Saturday, September 4, 2010

Intel Graphics in Sandy Bridge: Good Enough

As I and others expected, Intel is gradually rolling out how much better the graphics in its next generation will be. Anandtech got an early demo part of Sandy Bridge and checked out the graphics, among other things. The results show that the "good enough" performance I argued for in my prior post (Nvidia-based Cheap Supercomputing Coming to an End) will be good enough to sink third party low-end graphics chip sets. So it's good enough to hurt Nvidia's business model, and make their HPC products fully carry their own development burden, raising prices notably.

The net is that for this early chip, with early device drivers, at low, but usable resolution (1024x768) there's adequate performance on games like "Batman: Arkham Asylum," "Call of Duty MW2," and a bunch of others, significantly including "Worlds of Warfare." And it'll play Blue-Ray 3D, too.

Anandtech's conclusion is "If this is the low end of what to expect, I'm not sure we'll need more than integrated graphics for non-gaming specific notebooks." I agree. I'd add desktops, too. Nvidia isn't standing still, of course; on the low end they are saying they'll do 3D, too, and will save power. But integrated graphics are, effectively, free. It'll be there anyway. Everywhere.

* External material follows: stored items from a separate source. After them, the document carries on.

Estimates, from a fitted model

# ML-estimated highest phonon frequency [cm⁻¹]; ML-estimated enthalpy of formation from the elements [eV per atom]; ML-estimated T_m [K]; ML-estimated Debye θ [K]; ML-estimated heat conductivity [W/(m K)]
Sm2CoMo2O8: 730 -2.66 1712 430 2.6
Hf0.91Zr0.09GeO4: 810 -2.93 1923 538 5.9
Mg2As1.87P0.13O7: 1100 -2.21 1442 538 4.6
HfFe3CoGe2: 310 -0.37 1582 369 7.9
La3AlI3: 240 -1.22 1311 169 2.1
MgGe2O5: 880 -2.30 1701 615 7.3
FeMo2Se4: 310 -0.57 1358 259 2.9
RbSiNO: 1200 -1.93 1415 394 3.2
Mo2C0.9N0.1: 730 -0.13 2491 548 19
Rb2NaBr3: 130 -1.97 864 154 1.2
Ce5In3Cl: 210 -0.85 1432 185 1.1
EuNi2Sb2: 230 -0.65 1473 213 16
Rb2Zn0.2Mg0.8F4: 490 -3.31 1091 314 1.4
BiSbTeO2: 420 -0.97 1042 225 1.3
W2Cl7O: 790 -1.14 610 166 1.8
Al2Mo3O12: 1000 -2.37 1274 410 4.6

Surrogate-model predictions for real and hypothetical materials (not calculations):

crystal; space group; functional; result
CoYP; P-6m2, #187; ML-DFT (r2SCAN); interband part of Im ε(ω) at a photon energy of 0.75 eV 30
Co2TaHf2; Immm, #71; ML-DFT (r2SCAN); interband part of Im ε(ω) at a photon energy of 0.5 eV 70
SrFe2O7B2; R32, #155; ML-r2SCAN+U; separation of the two highest valence bands in the VBM spin channel 0.01 eV
FeCo2NiSe6; Imm2, #44; ML-r2SCAN+rVV10; lateral contraction ratio ν 0.29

InxGa1−xP (x = 0.0625)/ZnS1−xTex (x = 0.4375) interface (substrate: Si0.59375Ge0.40625(001)) / ML-HSE06 + SOC (remark: this method failed a lab check) / valence band offset E_v(In0.0625Ga0.9375P) − E_v(ZnS0.5625Te0.4375): -0.06 eV
As8Cs12In3Sc [Pca21, no. 29] / ML-r²SCAN+rVV10 / shear modulus: 7.8 GPa
Ge–As–Se glass (22 at.% Ge, 19 at.% As and 59 at.% Se) / ML-r²SCAN+rVV10 (remark: a learned potential made the glass) / E_form: -0.13 eV per atom
SrSnO3/BaxSr1−xZrO3 (x = 0.5) interface (substrate: PbSn0.75Ti0.25O3(001)) / an ML model of a dielectric-dependent hybrid + SOC (remark: this method failed a lab check) / valence band offset E_v(SrSnO3) − E_v(Ba0.5Sr0.5ZrO3): -0.21 eV
Si(100) covered by WB2, with interfacial Ir / ML-r²SCAN with HSE06 band edges (remark: this method failed a lab check) / Φ_Bn: 0.58 eV
cubic RuGe(110)/tetragonal BaO2(110), coincidence cell 4 / ML-r²SCAN+rVV10 with HSE06 band edges / valence band offset E_v(RuGe) − E_v(BaO2): 2.10 eV
GeRu3O8 [Immm], (010) surface / ML-r2SCAN / work function Φ: 5.97 eV
Ge with a Sn0.5P0.5O1.5N0.17 overlayer / ML-r²SCAN with hybrid band edges (remark: a learned potential made the glass; this method failed a lab check) / conduction band offset E_c(Sn0.5P0.5O1.5N0.17) − E_c(Ge): 2.56 eV
Au4HfZn3 [P4/mmm, no. 123] / ML-r2SCAN / ω_p: 6.48 eV
(001)-oriented Cs2NO3ScTi surface [P21/m, no. 11] / ML-r²SCAN+rVV10 / ionization potential (IP): 2.31 eV
hexagonal AlN(11-20)/cubic InAs(111)A / ML-r²SCAN+rVV10 with HSE06 band edges / valence band offset E_v(AlN) − E_v(InAs): -2.32 eV
(10-11)-oriented Zr6C3Bi2H4 surface [R-3m, no. 166] / ML-r2SCAN / DFT-r2SCAN adsorption energy of atomic hydrogen: -0.54 eV
LiGeBO4 [I-4] / ML-HSE06 (remark: without LO-TO splitting) / highest Γ-point phonon frequency: 1013 cm-1
Na3O3Sb [I-43m, no. 217], antimony-site chromium (CrSb) / ML-r²SCAN with HSE06 band edges (remark: further charges may be stable) / (0/−1) thermodynamic transition level above the valence band edge: 3.51 eV
B3Fe5 [I4/mcm, no. 140], iron vacancy hopping, path: the easiest / ML-r²SCAN on a learned potential's paths / migration barrier: 1.58 eV
amorphous Te58Zn20Sr18Si4 oxide / ML-r²SCAN+rVV10 (remark: a learned potential made the glass) / gravimetric density: 5.24 g/cm³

crystal, symmetry, functional, vibrational energy at 0 K [meV atom⁻¹]
Tl2Se2O7, C2/c, ML-r²SCAN, 60
Ag2PoCl6, Fm-3m, ML-r²SCAN+rVV10, 22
ML-r2SCAN+rVV10 gives double perovskite Ca$_2$InTaO$_6$ a modulus of elasticity in shear of 88 GPa.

# Estimates from a network trained on simulations for real and hypothetical materials

formula	space group	case	functional	remark	(0/−) charge transition level above the VBM [eV]
monoclinic SnCl4·8H2O	C2/c	point defect Nb_{H}	ML-DD-RSH-CAM	further charges may be stable	5.94
AgScP2Se6	P-31c	Cl on Se's site	ML-HSE06	further charges may be stable	0.98
cubic Na2Se	Fm-3m	point defect N_{Se}	ML-r2SCAN+rVV10 with HSE06 band edges	further charges may be stable	2.45
rhombohedral ordered Mg0.2Cd0.8S	R3m	point defect Ni_{Cd}	ML-r2SCAN+rVV10 with HSE06 band edges	further charges may be stable	2.28
triclinic ordered Hf0.75Zr0.25O2	P1	point defect Nb_{Hf}	ML-r2SCAN with HSE06 band edges	further charges may be stable	4.22
tetragonal Ca2GeMg2Si	P4mm	point defect Ni_{Mg}	ML-r2SCAN with HSE06 band edges	further charges may be stable	0.06
hexagonal MoS2	P63/mmc	point defect N_{S}	ML-r²SCAN	further charges may be stable	0.17
triclinic MgNa3O5Ta	P-1	point defect Ca_{Na}	ML-r2SCAN with HSE06 band edges	further charges may be stable	5.47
Predictions of a model fitted to DFT (not first-principles results)

SiSn2GeSe8 (P4122) / ML-r2SCAN+rVV10 / hole effective mass: 1.07 m_0
rhombohedral rubidium scandium oxide (Rb3Sc2O6) (R-3) / ML-HSE / estimated energy band gap: 2.33 eV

Formula	Symmetry	System	Theory	Remark	Result
a-(SiO2)0.693(P2O5)0.255(La2O3)0.052	-	-	ML-r²SCAN with HSE06's shift	a learned potential made the glass; this method failed a lab check	refractive index at a wavelength of 633 nm 1.530
Zr2Ag	I4/mmm	-	ML-r2SCAN	-	θ_Debye 289 K
As2Au2Yb	I4/mmm	-	ML-r2SCAN	-	absorption cross section per unit volume of a small sphere in water from 700 to 1350 nm 6.40 μm²/μm³
N4ScTi3	Pm-3m	point defect V_{Ti}^0, Ti-rich	ML-r2SCAN	-	change in total magnetization 0.00 μB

Properties predicted by machine learning for possibly hypothetical materials (not calculations).

We ran ML-r2SCAN meta-GGA on rhombohedral Mn9Nb2Y (space group #166) and found that its formation enthalpy is 0.03 eV/atom.
We ran ML-r²SCAN+rVV10 with HSE06 band edges on the Pa-3 ruthenium disulfide (100)/Cmc2_1 barium zinc fluoride (010) interface and found that its valence band offset Ev(film) − Ev(substrate) is 3.57 eV.
When KNa2SbS4 (space group P63) is calculated with ML-r²SCAN+rVV10, the electron effective mass m* is 0.86 m_e.
When orthorhombic ThNI (space group #59) (calculated at 300 K) is calculated with ML-r2SCAN meta-GGA, the isotopically pure lattice thermal conductivity is 5.7 W/(m·K).
When Fm-3m PbS(100) on P63/mmc Sc2O2S(0001) is calculated with ML-r²SCAN+rVV10 (remark: this method failed a lab check), the work of separation (WoS) is 0.45 J/m^2.
We ran ML-RPBE on a (100)-oriented cubic Ir3ZrB surface (space group #221) and found that its adsorption energy of atomic sulfur at the GGA-RPBE level is -2.33 eV.
When Ni0.65Fe0.11Co0.07P0.17 metallic glass is calculated with ML-r2SCAN meta-GGA (remark: a learned potential made the glass; the modulus is about 15% above a fully relaxed glass's), the E-modulus is 124 GPa.
We ran ML-DFT (PBEsol) on rhombohedral Tm3O4Cl (space group #166) and found that its K0 is 86 GPa.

The ML-estimated Debye temperature of NiBaSb has a value of 195 K.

ML estimates for materials that may not exist:

With an ML model of the study of adsorption in HSE06+D4 (starting from r2SCAN's structures), we obtain for the (010) surface plane of monoclinic C₂HfTi₂ (space group C2/c) an adsorption energy of N by HSE06+D4 of -3.62 eV.

With an ML model of the study of adsorption in HSE06 (starting from r2SCAN's structures), we obtain for the (010) surface plane of orthorhombic AlAsN₂Zr₂ (space group Pnma) an adsorption energy of H by HSE06 of -0.71 eV.

Calculations on the (121) surface plane of orthorhombic CuNb₂Ni₂ (space group Immm) with an ML model of the study of adsorption in HSE06 (starting from r2SCAN's structures) yield an adsorption energy of O by HSE06 of -1.99 eV.

Calculations on the (001) surface plane of tetragonal AgRbSn₃ (space group I4mm) with ML-DFT (r2SCAN) yield an adsorption energy of H by r2SCAN of 0.06 eV.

Machine-learning estimates for possibly hypothetical materials (not calculations):

SrYNiTe3 [C2/m] by ML-r2SCAN+rVV10 → formation enthalpy -1.33 eV per atom
CdAl2Se4 [R-3m, #166] by ML-optB88-vdW → formation enthalpy -0.77 eV per atom
Mg3Ti2Cd3Se10 [C2/c, #15] by ML-r2SCAN+rVV10 → formation enthalpy -1.10 eV per atom
Ag2GeS3 [P21/c] by ML-DFT-HSE06 → formation enthalpy -0.32 eV per atom
Rb3Y12Bi6AsS2 [C2/m, #12] by ML-r2SCAN+rVV10 → formation enthalpy -1.10 eV per atom
Ba2ZnGaN [Cm, #8] by ML-r2SCAN+rVV10 → formation enthalpy -0.50 eV per atom
Ba5Zn5Si3Ge2 [P213] by ML-DFT-r2SCAN → formation enthalpy -0.49 eV per atom
VSi23S48 [P-421m, #113] by ML-DFT-r2SCAN → formation enthalpy -0.69 eV per atom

{"compound": "crystalline Zr3Hf on amorphous HfSiO4", "method": "ML-r2SCAN", "remark": "a learned potential made the glass", "unrelaxed Wad [J/m^2]": 3.15}
{"compound": "Ag(001) coating on SiO2(001) (α-cristobalite structure)", "method": "ML-r2SCAN+rVV10 with HSE06 band edges", "Schottky barrier to the conduction band [eV]": 3.43}
{"compound": "Al2LaTi", "space_group": "P4/mmm", "method": "ML-r2SCAN", "plasma frequency [eV]": 3.29}
{"compound": "CdCs2I2Cl2", "space_group": "I4/mmm", "system": "point defect Li(I)", "method": "ML-r2SCAN+rVV10 with HSE06 band edges", "remark": "further charges may be stable", "(0/−1) thermodynamic transition level above the valence band edge [eV]": 2.90}
{"compound": "CaMgV2O7", "space_group": "I422", "system": "(111) surface, from the bulk band edges", "method": "ML-r2SCAN", "ionisation energy [eV]": 7.88}
{"compound": "Ir6CrTi9Ta8", "space_group": "C2/m", "method": "ML-r2SCAN", "plasma frequency [eV]": 3.24}
{"compound": "GaPt4Sc5", "space_group": "P4/mmm", "method": "ML-r2SCAN", "plasma frequency [eV]": 5.48}
{"compound": "Bi3Si2O8F", "space_group": "C2/c", "system": "at 300 K", "method": "ML-r2SCAN", "isotopically pure lattice thermal conductivity [W/m·K]": 1.27}
{"compound": "InPtPdSr", "space_group": "R3m", "method": "ML-r2SCAN", "formation enthalpy [eV per atom]": -0.75}
{"compound": "tetragonal Sn(110)/trigonal Te(10-10) Schottky contact", "method": "ML-r2SCAN+rVV10 with HSE06 band edges", "remark": "this method failed a lab check", "Schottky barrier to the conduction band [eV]": 0.32}
{"compound": "In3TiBO8", "space_group": "C2", "method": "ML-HSE06", "static k value": 16.0}
{"compound": "Mg2CaN2", "space_group": "C2", "method": "ML-DD-RSH-CAM with spin-orbit coupling", "estimated bandgap [eV]": 3.37}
formula, space group, theory, real relative permittivity (n² − k²) at 633 nm
La₂Pd₂Mg intermetallic, "Cmmm, No. 65", ML-r2SCAN, -5.0
silver palladium gold antimonide AgPdAuSb, "P4/nmm, No. 129", ML-r2SCAN, -5.4
magnesium aluminum phosphide Mg₈AlP₂, "Immm, No. 71", ML-r2SCAN, -8.7
MgBi₄Sn₃ intermetallic, "Immm, No. 71", ML-r2SCAN, -23.0
lanthanum nickel aluminum germanide La₂Ni₄AlGe, "P3̄m1, No. 164", ML-r2SCAN, -2.6
CaAu₄Zn intermetallic, "Cmcm, No. 63", ML-r2SCAN, -17.7
Nb₂CSb₂, "Pmn2₁, No. 31", ML-r2SCAN, 7.3
Ti3Mo2Ir, P4/mmm, ML-r2SCAN, -3.6
Ca2AuIr3Si4, P-4m2, ML-r2SCAN, -10.5
Si3SbS2, Immm, ML-r2SCAN+rVV10, 7.1
VLa₉Ag₂ intermetallic, "P4/mmm, No. 123", ML-r2SCAN, -13.2
yttrium cobalt boride Y₂Co₉B₆, "P6/mmm, No. 191", ML-r2SCAN, 0.5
- Li12Ga2P6S21 (Cc): ML-DFT-r2SCAN electronic contribution to the dielectric constant 4.25
- amorphous Al43Si30Sc27 oxide: ML-r2SCAN+rVV10 (remark: a learned potential made the glass) mass density 3.04 g/cm³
# ML estimates for real and hypothetical materials

With ML-DFT (r2SCAN), we obtain for the (112̄0) facet of Sr₄IrO₆ in R3̄c a valence band maximum below the vacuum level of 2.3 eV.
Approximate values from a learned model for real and hypothetical materials:

Crystal, Symmetry, Method, Remark, Result
β-In0.5Ga1.5O3/β-ScGaO3 heterojunction on a (001) β-Al0.75In0.5Ga0.75O3 substrate, -, an ML model of a dielectric-dependent hybrid + spin-orbit coupling, this method failed a lab check, hole barrier from β-In0.5Ga1.5O3 into β-ScGaO3 0.0 eV
Mn11Fe(NbO4)12, Pm, ML-r2SCAN+U, -, conduction-band effective mass 5 m0
Ca2BCoO5, Cmc2_1, ML-HSE06, -, predicted bandgap 2.8 eV
Sr8Al12TeSO24, C2, ML-r2SCAN+rVV10, -, bulk modulus B_0 88 GPa
antimony trioxide, P2_1/c, "ML-r2SCAN+rVV10, quasi-harmonic to first order", -, direction-averaged linear expansion coefficient α_L(300 K) computed with the r2SCAN functional 12 ×10⁻⁶ K⁻¹
Pm-3m MgAg(100) on Fm-3m DyH2(110), -, ML-r2SCAN+rVV10, this method failed a lab check, work of separation per unit area 1.5 J/m²
BaSrCaMoO6, F-43m, ML-r²SCAN, -, "isotopically pure average lattice thermal conductivity at 300 K (r2SCAN, BTE) 1.4 W/m·K"
β-AlGaO3/β-Al0.25In0.25Ga1.5O3 heterojunction on a (−201) β-AlGaO3 substrate, -, an ML model of a dielectric-dependent hybrid + spin-orbit coupling, this method failed a lab check, electron barrier from β-AlGaO3 into β-Al0.25In0.25Ga1.5O3 -0.8 eV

And as a result, everything will be tuned to work best on that among the PC platforms; that's where the volumes will be.

Some comments I've received elsewhere on my prior post have been along the lines of "but Nvidia has such a good computing model and such good software support – Intel's rotten IGP can't match that." True. I agree. But.

There's a long history of ugly architectures dominating clever, elegant architectures that are superior targets for coding and compiling. Where are the RISC-based CAD workstations of 15+ years ago? They turned into PCs with graphics cards. The DEC Alpha, MIPS, Sun SPARC, IBM POWER and others, all arguably far better exemplars of the computing art, have been trounced by X86, which nobody would call elegant. Oh, and the IBM zSeries, also high on the inelegant ISA scale, just keeps truckin' through the decades, most recently at an astounding 5.2 GHz.

So we're just repeating history here. Volume, silicon technology, and market will again trump elegance and computing model.